Co-written and directed by Travis Stevens (The Girl On The Third Floor), Jakob’s Wife is a pulpy piece of work. Vampires fall from the ceiling and rip open spurting jugular veins. Ex-pro wrestler CM Punk appears in a supporting role as a cop. A pair of sullen teenagers smoking a joint call Fessenden “old man.” And although Stevens doesn’t have as steady of a hand as Tom Holland, the film rides the line between comedic and horrific in a manner reminiscent of another ’80s classic, Fright Night. The comparison is never so apt as when Jakob’s Wife is riffing on vampire lore, like during a dentist’s office scene where the effects of a tooth-whitening procedure on budding fangs are demonstrated via smoke, prosthetics, and a committed performance from Crampton that cuts the wry bemusement of the scenario with a hint of visceral disgust.

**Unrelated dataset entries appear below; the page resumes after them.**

We ran DFT (LDA) on trigonal SrMgNI (P-3m1, #164) and found that its computed E_gap is 1.01 eV.
We ran DFT-HSE06 on Rb3YCl6 (R-3) and found that its computed E_gap is 6.45 eV.
We ran DFT-HSE06 on tetragonal ordered Ge0.25Si0.75 (P-4m2, #115) (+2.4% [100] uniaxial strain, lateral dimensions fixed) and found that its computed E_gap is 0.96 eV.
When calcite (CaCO3) is calculated with DFT-HSE06, the computed E_gap is 7.10 eV.
We ran DFT-HSE06 on tetragonal Hf2ZrPbO8 (I-4, #82) and found that its computed E_gap is 3.57 eV.
We ran M08-HX on tetragonal Sr3Sc2O5S (P4/mmm, #123) and found that its computed E_gap is 6.90 eV.
We ran DFT-HSE06 on cubic Ba2TiSnO6 (Fm-3m, #225) (1.5 GPa) and found that its computed E_gap is 4.65 eV.
When trigonal ScTlGeF6 (P312, #149) is calculated with CAM-B3LYP, the computed E_gap is 8.49 eV.
We ran evGW@r²SCAN on tetragonal CuInSnTe4 (I-4, #82) and found that its computed E_gap is 1.25 eV.
When tetragonal W2IrNi (P4/mmm, #123) is calculated with AM05, the computed E_gap is 0.00 eV.
When tetragonal TaCo2B2 (I4/mmm, #139) ((110) plane strained biaxially by -2.25%) is calculated with DFT-HSE06, the computed E_gap is 0.00 eV.
When tetragonal Mg3Zr (P4/mmm, #123) is calculated with WC, the computed E_gap is 0.00 eV.
When tetragonal NaCuC2 (P4/mmm, #123) is calculated with DFT-HSE06, the computed E_gap is 2.03 eV.
We ran PBE0-1/3 on BiSbTe3 (P21/m) (remark: doubtful: the k-mesh, or the interpolation on it, may be too coarse) and found that its computed E_gap is 1.33 eV.
We ran HSE06+D3 on BSeF (Amm2) (on the lattice of BSF) and found that its computed E_gap is 2.89 eV.
We ran DFT-HSE06 on monoclinic CuBOSe (Cc, #9) and found that its computed E_gap is 2.21 eV.
When α-TiBr3 is calculated with rVV10, the computed E_gap is 0.00 eV.
When delafossite CuInO2 (R-3m) (+2.4% shear strain between [0001] and [1-100]) is calculated with PBE0, the computed E_gap is 2.46 eV.
When GaS (P63/mmc) is calculated with HSE06+D3(BJ), the computed E_gap is 0.00 eV. In the lab, GaS (β) shows a band gap of 2.5 eV (indirect).
When trigonal InGa3Te2S2 (P3m1, #156) is calculated with HSE06+D3(BJ), the computed E_gap is 0.69 eV.
When orthorhombic ordered Sc0.4Ga0.6N (Imm2, #44) (fixed Sc2Al3N5 cell) is calculated with DFT-PBEsol, the computed E_gap is 2.48 eV.
We ran DFT-HSE06 on rhombohedral TaV2C2 (R-3m, #166) (fixed HfV2C2 cell) and found that its computed E_gap is 0.00 eV.
When CaZnGa3 (I-4m2) is calculated with DFT-HSE06, the computed E_gap is 0.00 eV.
We ran HSE12+SOC on tetragonal Ti3Mo2 (I4/mmm, #139) and found that its computed E_gap is 0.00 eV.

But Jakob’s Wife has something bigger and more political on its mind as well. The film posits vampirism as a subversive path to feminist liberation, much as George Romero’s underseen Season Of The Witch did with the occult in 1973. Anne is tempted by a spindly, androgynous ghoul called “The Master” (Bonnie Aarons), who whispers, “What do you want?” and the side effects of her transformation, both physical and psychological, give Crampton the opportunity to play seductive, aloof, bloodthirsty, feral, and vulnerable, sometimes all in the same scene. She seems surprised by her own newfound power—although perhaps not as surprised as Jakob at the new passion Anne’s cravings bring to their marriage. Casting Fessenden as a buttoned-up minister is presumably tongue in cheek, given that he wrote and directed the druggy, hedonistic Habit back in the ’90s. That said, he and Crampton have such good chemistry, it’s almost as if they’ve done this before. Twice.
Despite the conviction Crampton and Fessenden bring to their onscreen relationship, however, Jakob’s Wife is more successful as a gleeful bloodbath than it is as a character-driven horror-drama. That’s mostly due to the screenplay, whose dialogue includes some real clunkers that weigh down the film’s loftier ambitions and keep it anchored in the realm of B-horror. Everyone seems to be having fun, however. Who wouldn’t, when eating worms and lifting a sofa with one hand like it’s made of Styrofoam? Both of those stunts fall to Crampton, by the way, and she attacks them with the enthusiasm of a vampire at a blood bank. After 30-plus years in the industry, she knows how to locate the potential in uneven material. It’s why she’s a legend.